I have been thinking about P. Larkin's "Church-Going" off and on for months. I think it's the sight on the news of many formerly sacred places in Iraq decimated + Katrina + (bizarrely) home and garden shows that feature old banks and churches rezoned for living spaces. So weird. This constant imagery of places stripped of their sanctity. I woke this morning with the last chunk of the poem in my head:

A serious house on serious earth it is,
In whose blent air all our compulsions meet,
Are recognised, and robed as destinies.
And that much never can be obsolete,
Since someone will forever be surprising
A hunger in himself to be more serious,
And gravitating with it to this ground,
Which, he once heard, was proper to grow wise in,
If only that so many dead lie round


Prediction: Sometime not too long from now somebody will write an essay about how Erma Bombeck affected literature, the graphic novel and journalism. She was a significantly transitional person, with no overt connections to something like comix, but I think they're there. I rilly do! I had one of those blinding flashes where the whole sphere of influence became clear, then disappeared. Still grabbling for it.

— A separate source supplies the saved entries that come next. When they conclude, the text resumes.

Computed values

1. CaPtAl3 (I4mm): DFT (PBEsol) atomic volume 19.4 A^3/atom
2. ZrMoP (#189): rMS-RPBEl atomic volume 15.9 A^3/atom
3. MnWB4 (Immm): MACE-MPA-0 (machine-learned potential) atomic volume 8.1 A^3/atom
4. monoclinic Ga$_2$S$_3$, P = 8 GPa: DFT (PBEsol) atomic volume 18.4 A^3/atom; vs observed: Ga2S3 (Cc) at ambient pressure: volume = 21.34 Å³/atom (294 K, diffraction)
5. Al$_2$BP$_3$ (#156), -0.5% isotropic strain within the (0001) plane: DFT (r2SCAN) atomic volume 17.4 A^3/atom
6. Sn$_7$Se$_5$Te$_2$ (#166): DFT (PBEsol) atomic volume 27.6 A^3/atom
7. Cd3HgSe3Te (Cm): hybrid DFT (HSE06) atomic volume 30.6 A^3/atom
8. L10 NiFe (P4/mmm): DFT-LDA atomic volume 10.3 A^3/atom; vs observed: volume = 11.49 Å³/atom (diffraction)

Computed values

With r2SCAN, we obtain for monoclinic Ag2CO3 (at a pressure of 10 GPa) a theoretical smallest direct gap of 1.669 eV.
Within HSE06@PBE, SnSi3 [P3] is found to have a theoretical Eg of 0.9 eV.

Within MS2, BO4V [I-4, No. 82] (pressurized to 4 GPa) is found to have a theoretical Eg of 3.2 eV.

Within vdW-DF, O6SnSr2Zr [I4/m, No. 87] is found to have a theoretical Eg of 3.3 eV.

HgO6SeW [P-42_1m, No. 113] was studied in r²SCAN+rVV10, where its theoretical Eg equals 2.5 eV.

Within GGA-PBEsol, Ca2O6SnTi [Pmm2, No. 25] (pressurized to 4 GPa) is found to have a theoretical Eg of 2.8 eV.

In2O6SnZn [P-6m2, No. 187] was studied in PBEsol+D3(BJ), where its theoretical Eg equals 0.0 eV.

Within vdW-DF, ClNNa4 [P-6m2, No. 187] is found to have a theoretical Eg of 0.0 eV.

SiSn2 [Imma, No. 74] (ε_[010] = +1%, uniaxial) was studied in WC, where its theoretical Eg equals 0.0 eV.

Within PBE+D3(BJ), Ga3InSe2Te2 [P3m1, No. 156] is found to have a theoretical Eg of 0.0 eV.

Cu2NiTi [F-43m, No. 216] (using the AgCu2Ti cell parameters) was studied in GGA-PBE, where its theoretical Eg equals 0.0 eV.

CO6Sn2 [C222, No. 21] was studied in GGA-PBE, where its theoretical Eg equals 1.8 eV.

ScAlGaN3 [C2/c] was studied in HSEsol, where its theoretical Eg equals 3.3 eV.

Within HSE06@PBE, Al2HfO6Pb [I-42m, No. 121] is found to have a theoretical Eg of 3.7 eV.

Within PBE+D3(BJ), Cl2InN2V [Cm, No. 8] (-3% (100) biaxial strain) is found to have a theoretical Eg of 1.3 eV.

Within r²SCANh, O10Ta3V [Pm, No. 6] (+0.75% (100) biaxial strain) is found to have a theoretical Eg of 2.6 eV.

Au3GaSbZn3 [R3m, No. 160] was studied in GGA-PBE, where its theoretical Eg equals 0.0 eV.

Ti3AuC [Pm-3m] (on the lattice of Ti3TlC) was studied in LDA, where its theoretical Eg equals 0.0 eV.

BeCl2 (beryllium chloride) [P-3m1, No. 164] (ε_[1-100] = +0.8%, uniaxial) was studied in PBEsol+D3, where its theoretical Eg equals 5.7 eV.

Within HSE06, rock salt ytterbium monoselenide [Fm-3m, No. 225] is found to have a theoretical Eg of 1.1 eV. As measured, it has a band gap of 1.35 eV (lower end of a quoted experimental range).

ordered HgSe0.2Te0.8 [R3m, No. 160] was studied in r²SCAN+rVV10, where its theoretical Eg equals 0.0 eV.

Within GGA-PBE, Al2LaO6Y [Imm2, No. 44] (ε_[001] = -4.5%, uniaxial) is found to have a theoretical Eg of 4.2 eV.

I2Li2Na2O [I4/mmm, No. 139] was studied in mBJ, where its theoretical Eg equals 4.9 eV.

Within LDA, Cu3Se3Y [R-3, No. 148] is found to have a theoretical Eg of 0.9 eV. Experimentally, Cu3Se3Y (trigonal, P-3) has a band gap of 0.88 eV (thermal gap from conductivity).

Within GGA-PBEsol, Li2Mn3NiO8 [R3m, No. 160] (remark: doubtful: the gap is so narrow that the bands may be crossed or inverted) is found to have a theoretical Eg of 0.1 eV.

CoGe4Ni2Ru [Pm, No. 6] (+3% (001) biaxial strain) was studied in r²SCAN, where its theoretical Eg equals 0.0 eV.

Within LDA, GeSeSnTe [Pmc2_1, No. 26] is found to have a theoretical Eg of 0.3 eV.

CrN [I4/mmm] (-1.2% biaxial strain in the (001) plane) was studied in PW91, where its theoretical Eg equals 0.0 eV.

Within B3LYP, Bi2GaO6Sc [R3, No. 146] (ε_[0001] = -1%, uniaxial) is found to have a theoretical Eg of 4.7 eV.

Within HSE06@PBE, calcite lutetium borate [R-3c, No. 167] (+2% biaxial strain in (0001), no Poisson relaxation) is found to have a theoretical Eg of 6.8 eV.

double perovskite Cs2F6InK was studied in HSE06@PBE, where its theoretical Eg equals 7.6 eV.

Within LDA (VWN), an ultrathin sheet of MoTe2 (molybdenum ditelluride) (uniaxially strained by +3% along a shortest lattice vector) is found to have a theoretical Eg of 0.0 eV.

AsIn4P2Sb [P-4m2, No. 115] (-0.75% (001) biaxial strain) was studied in PBE+D3(BJ), where its theoretical Eg equals 0.0 eV.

Fox News gets away with its baiting headlines by using the question mark. Former President Clinton a Coke-Addicted He-Slut? Dept of Defense Says Fewer Dying in Iraq?

Why yes, I did watch Bridget Jones's's's's's Diary on Bravo last night. The only line that really twerks is ever Hugh Grant saying through his cigarette, "Fuck me, I love Keats" after BJ misquotes it.

It occurs to me that it's amazing I haven't done more Larkin-quoting here, since it's a fairly constant activitiy in my head. Must be judicious.